* _Brief_
According to the forum thread on large string comparisons, how many letters could each of the two sequences contain at the large end?

* _Passage_
..............................
Large String Comparisions...

Printable View

05-27-2005
alvifarooq

Large String Comparisions...

I'll be reading in a chain of 6 letters in two sequences: seq1 and seq2. The sequences could be like:

Code:

seq1: ABCDEFABCDEFABCDEF seq2: ABBBCDEFBBCCABCDEFABCDEF

I want to find the exact matches between these sequences. The problem is that these sequences could be as large as 2000 letters in each sequence. Exact matches means that if you take A in seq1 then you have exact matches of A at positions 1, 13 and 19. I will organize this according to (x,y) pairs. So, I get for A:

- (1,1), (1,13) and (1, 19)
- (7,1), (7,13) and (7, 19)
- (13,1), (13,13) and (13, 19)

Could someone tell me what's the best way to do this comparision (it has to be fast and it has to work on really large sequences of letters as well). Also, what would be the best data structure to use in this instance.

Thanks!

Sidenote:

Here's the method I had in mind. If I have m letters in one sequence and n in the other, comparing them one-on-one is carrying out n x m computations. I could reduce that by taking the matrix approach. For the example above, these are the steps I follow:

- Create a class of letter A with some sort of a matrix data structure.
- Read seq1 letter by letter. When you read A, store the position of the letter in the row of the matrix.
- Now start to read seq2 and do the same as before.
- Do this for all the letters

As a result, this is what I will throw into my 'A' matrix in sequence:

Code:

row: 1, 7, 13 column: 1, 13, 19

If you look at the entries for the matrix you will get:
- (1,1), (1,13) and (1, 19)
- (7,1), (7,13) and (7, 19)
- (13,1), (13,13) and (13, 19)

So does anyone know how exactly to encode this information. As in which data structure should I use to populate the data I've shown above. I'd prefer a non-array approach.
05-27-2005
alvifarooq

If anyone is interested, I'm trying to make a DOTPLOT. The matches I get from the two sequences would be coordinates on a graph and eventually I would want to find the coordinates based on straight lines. Hence, it's important that I store the matched coordinates in some vector or map. Please look at the attached picture.

The little blocks you see are all matches between the two sequences being compared. I can twist and turn to make my method work, but I thought there could be a way to use "string compare" in C++ to do this and for sequences as large as 2000 letters each.

Thanks!
05-27-2005
Salem

Maybe this, if you're after fast string matching
http://www.cs.utexas.edu/users/moore...ing-searching/
?
05-28-2005
alvifarooq

thanks...i'm looking at this right now...although i must point out that their algorithm knows the word they're looking for in the string...i'm not searching for words...only letter-letter matches in the fastest way to compute the dotplot...
05-29-2005
alvifarooq

is there a container to hold 3 types of data...i want to store cordinates, a char and a float in one container...something like:

(2, 5) A 3

I know I can make objects and store them in a map...but isn't there a way to just store these numbers without going the objects way?
..............................
* _Data below_
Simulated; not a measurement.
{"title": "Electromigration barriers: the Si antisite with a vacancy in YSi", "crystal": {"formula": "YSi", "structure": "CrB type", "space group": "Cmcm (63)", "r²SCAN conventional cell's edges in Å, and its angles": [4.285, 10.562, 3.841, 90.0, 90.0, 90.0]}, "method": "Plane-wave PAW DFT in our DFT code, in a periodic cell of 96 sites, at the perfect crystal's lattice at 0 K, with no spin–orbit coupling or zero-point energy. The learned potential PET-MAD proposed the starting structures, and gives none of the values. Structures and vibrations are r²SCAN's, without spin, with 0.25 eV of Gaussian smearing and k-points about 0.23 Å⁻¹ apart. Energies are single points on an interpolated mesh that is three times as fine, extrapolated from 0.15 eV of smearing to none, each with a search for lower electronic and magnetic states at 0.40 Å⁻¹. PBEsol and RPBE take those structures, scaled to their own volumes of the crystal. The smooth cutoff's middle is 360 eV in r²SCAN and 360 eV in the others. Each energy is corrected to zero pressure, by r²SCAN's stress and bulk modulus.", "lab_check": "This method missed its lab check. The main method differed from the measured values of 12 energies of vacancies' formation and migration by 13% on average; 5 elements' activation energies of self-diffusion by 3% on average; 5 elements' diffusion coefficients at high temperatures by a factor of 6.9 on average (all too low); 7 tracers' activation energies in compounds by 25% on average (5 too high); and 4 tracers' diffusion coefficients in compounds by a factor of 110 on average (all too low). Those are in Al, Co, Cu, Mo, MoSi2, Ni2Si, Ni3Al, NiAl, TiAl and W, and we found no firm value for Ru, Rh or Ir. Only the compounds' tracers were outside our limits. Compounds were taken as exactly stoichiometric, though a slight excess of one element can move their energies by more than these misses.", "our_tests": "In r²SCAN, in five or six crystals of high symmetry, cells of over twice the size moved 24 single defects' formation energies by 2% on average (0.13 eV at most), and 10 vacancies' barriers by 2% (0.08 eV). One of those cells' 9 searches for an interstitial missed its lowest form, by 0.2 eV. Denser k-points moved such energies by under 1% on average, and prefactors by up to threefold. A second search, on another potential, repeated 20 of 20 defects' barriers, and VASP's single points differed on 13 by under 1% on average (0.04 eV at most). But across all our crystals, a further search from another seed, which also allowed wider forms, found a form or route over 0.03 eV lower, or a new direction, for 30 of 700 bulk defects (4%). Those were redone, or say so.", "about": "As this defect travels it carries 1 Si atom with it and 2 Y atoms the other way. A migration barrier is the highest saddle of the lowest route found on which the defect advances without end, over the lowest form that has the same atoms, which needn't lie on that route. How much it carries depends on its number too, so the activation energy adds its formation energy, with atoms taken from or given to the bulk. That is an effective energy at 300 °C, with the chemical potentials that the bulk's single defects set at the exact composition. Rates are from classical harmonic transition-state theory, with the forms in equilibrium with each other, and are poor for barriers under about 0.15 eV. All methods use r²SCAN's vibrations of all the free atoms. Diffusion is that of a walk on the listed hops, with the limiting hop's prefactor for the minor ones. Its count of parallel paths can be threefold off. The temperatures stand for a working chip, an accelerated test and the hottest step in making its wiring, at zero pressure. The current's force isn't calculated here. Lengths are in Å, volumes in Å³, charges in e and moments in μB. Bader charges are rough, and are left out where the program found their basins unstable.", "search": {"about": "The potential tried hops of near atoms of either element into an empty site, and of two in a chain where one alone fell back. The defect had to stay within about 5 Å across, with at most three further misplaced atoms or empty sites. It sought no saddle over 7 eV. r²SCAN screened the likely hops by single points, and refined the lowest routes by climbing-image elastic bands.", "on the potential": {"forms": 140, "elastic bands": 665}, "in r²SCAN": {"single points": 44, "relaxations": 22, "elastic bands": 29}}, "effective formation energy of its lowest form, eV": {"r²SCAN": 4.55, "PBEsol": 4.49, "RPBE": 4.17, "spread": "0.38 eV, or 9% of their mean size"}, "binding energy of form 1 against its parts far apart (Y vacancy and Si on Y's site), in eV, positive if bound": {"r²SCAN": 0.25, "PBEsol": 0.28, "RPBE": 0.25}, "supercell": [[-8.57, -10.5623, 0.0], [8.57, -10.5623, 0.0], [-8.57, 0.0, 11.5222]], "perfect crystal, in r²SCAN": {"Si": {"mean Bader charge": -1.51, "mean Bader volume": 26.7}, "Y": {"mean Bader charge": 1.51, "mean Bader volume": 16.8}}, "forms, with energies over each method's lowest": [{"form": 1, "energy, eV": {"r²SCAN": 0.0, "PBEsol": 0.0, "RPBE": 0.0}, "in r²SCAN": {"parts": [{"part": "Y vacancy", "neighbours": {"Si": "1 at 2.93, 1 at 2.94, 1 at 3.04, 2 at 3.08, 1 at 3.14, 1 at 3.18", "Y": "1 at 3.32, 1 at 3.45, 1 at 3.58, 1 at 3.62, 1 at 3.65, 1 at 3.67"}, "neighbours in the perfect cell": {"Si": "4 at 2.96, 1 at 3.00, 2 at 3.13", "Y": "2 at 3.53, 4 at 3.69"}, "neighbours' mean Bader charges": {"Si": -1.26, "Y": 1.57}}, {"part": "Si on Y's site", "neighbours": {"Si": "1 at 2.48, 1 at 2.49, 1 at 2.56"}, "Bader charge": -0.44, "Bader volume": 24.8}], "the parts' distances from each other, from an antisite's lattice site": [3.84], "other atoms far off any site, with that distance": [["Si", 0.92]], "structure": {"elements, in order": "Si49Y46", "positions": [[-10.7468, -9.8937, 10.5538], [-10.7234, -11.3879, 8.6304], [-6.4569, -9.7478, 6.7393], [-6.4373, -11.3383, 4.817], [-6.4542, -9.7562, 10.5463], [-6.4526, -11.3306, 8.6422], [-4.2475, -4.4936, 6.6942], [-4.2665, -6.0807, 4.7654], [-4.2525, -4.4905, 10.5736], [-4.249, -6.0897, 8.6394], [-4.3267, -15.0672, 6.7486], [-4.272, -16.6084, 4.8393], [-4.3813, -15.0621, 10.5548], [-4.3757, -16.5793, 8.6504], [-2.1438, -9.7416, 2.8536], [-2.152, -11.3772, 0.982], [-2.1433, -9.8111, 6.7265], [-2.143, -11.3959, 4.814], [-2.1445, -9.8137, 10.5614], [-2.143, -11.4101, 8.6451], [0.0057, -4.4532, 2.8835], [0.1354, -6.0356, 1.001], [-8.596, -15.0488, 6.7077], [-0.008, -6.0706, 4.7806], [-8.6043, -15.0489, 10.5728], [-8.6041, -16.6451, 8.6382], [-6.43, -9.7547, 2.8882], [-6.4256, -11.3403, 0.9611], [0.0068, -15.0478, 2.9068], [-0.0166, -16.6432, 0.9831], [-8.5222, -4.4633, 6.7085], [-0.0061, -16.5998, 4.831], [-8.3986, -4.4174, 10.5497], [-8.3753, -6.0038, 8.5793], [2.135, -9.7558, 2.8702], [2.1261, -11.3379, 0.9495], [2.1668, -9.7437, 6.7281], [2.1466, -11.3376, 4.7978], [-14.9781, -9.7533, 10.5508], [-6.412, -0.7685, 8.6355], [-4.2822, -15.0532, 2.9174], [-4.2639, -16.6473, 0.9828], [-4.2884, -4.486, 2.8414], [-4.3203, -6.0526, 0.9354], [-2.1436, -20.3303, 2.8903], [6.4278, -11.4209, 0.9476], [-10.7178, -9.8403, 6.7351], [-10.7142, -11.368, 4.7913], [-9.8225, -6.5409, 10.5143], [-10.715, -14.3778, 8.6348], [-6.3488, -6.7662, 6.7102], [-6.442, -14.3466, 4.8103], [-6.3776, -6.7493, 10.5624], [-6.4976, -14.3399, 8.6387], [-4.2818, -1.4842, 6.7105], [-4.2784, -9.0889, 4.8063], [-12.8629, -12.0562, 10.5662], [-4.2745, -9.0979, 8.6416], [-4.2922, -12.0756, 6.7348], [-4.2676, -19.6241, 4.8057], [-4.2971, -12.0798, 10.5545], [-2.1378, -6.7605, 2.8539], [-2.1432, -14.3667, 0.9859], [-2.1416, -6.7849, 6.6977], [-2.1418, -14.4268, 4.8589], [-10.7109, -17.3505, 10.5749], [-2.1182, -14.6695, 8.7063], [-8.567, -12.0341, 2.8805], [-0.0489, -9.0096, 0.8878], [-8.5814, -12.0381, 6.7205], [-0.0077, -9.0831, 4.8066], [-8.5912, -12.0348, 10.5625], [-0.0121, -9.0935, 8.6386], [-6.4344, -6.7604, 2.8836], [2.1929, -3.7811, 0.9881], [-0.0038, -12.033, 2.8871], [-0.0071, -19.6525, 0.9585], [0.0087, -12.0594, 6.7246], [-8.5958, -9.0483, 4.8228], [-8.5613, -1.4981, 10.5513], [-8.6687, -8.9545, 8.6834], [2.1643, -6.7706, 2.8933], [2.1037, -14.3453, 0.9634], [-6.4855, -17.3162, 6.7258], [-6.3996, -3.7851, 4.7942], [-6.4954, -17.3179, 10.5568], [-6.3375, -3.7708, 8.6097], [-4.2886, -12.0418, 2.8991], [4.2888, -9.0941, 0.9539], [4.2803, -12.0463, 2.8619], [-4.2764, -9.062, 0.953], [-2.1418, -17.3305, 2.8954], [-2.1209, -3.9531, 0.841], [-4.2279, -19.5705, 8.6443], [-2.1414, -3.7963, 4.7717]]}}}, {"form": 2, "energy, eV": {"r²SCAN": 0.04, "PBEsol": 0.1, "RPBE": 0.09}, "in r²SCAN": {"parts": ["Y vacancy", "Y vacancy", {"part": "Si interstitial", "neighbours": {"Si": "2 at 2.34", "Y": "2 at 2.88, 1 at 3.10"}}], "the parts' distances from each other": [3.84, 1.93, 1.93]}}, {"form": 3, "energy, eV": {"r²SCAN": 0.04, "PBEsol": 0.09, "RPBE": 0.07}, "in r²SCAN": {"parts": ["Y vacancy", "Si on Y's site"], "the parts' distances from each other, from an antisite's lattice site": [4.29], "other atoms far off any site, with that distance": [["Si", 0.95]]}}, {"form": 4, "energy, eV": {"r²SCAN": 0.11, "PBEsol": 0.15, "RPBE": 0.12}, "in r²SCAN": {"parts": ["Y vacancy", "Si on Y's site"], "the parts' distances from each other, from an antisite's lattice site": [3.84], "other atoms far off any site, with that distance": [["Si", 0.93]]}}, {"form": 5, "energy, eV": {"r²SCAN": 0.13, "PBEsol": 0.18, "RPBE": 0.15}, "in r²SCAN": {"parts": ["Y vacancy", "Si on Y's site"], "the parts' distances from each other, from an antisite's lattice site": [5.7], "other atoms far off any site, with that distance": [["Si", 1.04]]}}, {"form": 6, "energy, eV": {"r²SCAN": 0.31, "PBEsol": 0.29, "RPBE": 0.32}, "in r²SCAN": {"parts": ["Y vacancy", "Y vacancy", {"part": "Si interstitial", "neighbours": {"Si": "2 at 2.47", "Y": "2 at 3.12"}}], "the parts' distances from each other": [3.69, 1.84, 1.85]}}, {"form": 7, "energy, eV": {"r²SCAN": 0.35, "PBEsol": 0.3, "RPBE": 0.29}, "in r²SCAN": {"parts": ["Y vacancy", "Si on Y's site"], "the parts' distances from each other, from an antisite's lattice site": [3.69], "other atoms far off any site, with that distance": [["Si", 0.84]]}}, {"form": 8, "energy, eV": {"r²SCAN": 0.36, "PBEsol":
..............................
* _Response below_
As many as 2000 letters in each sequence.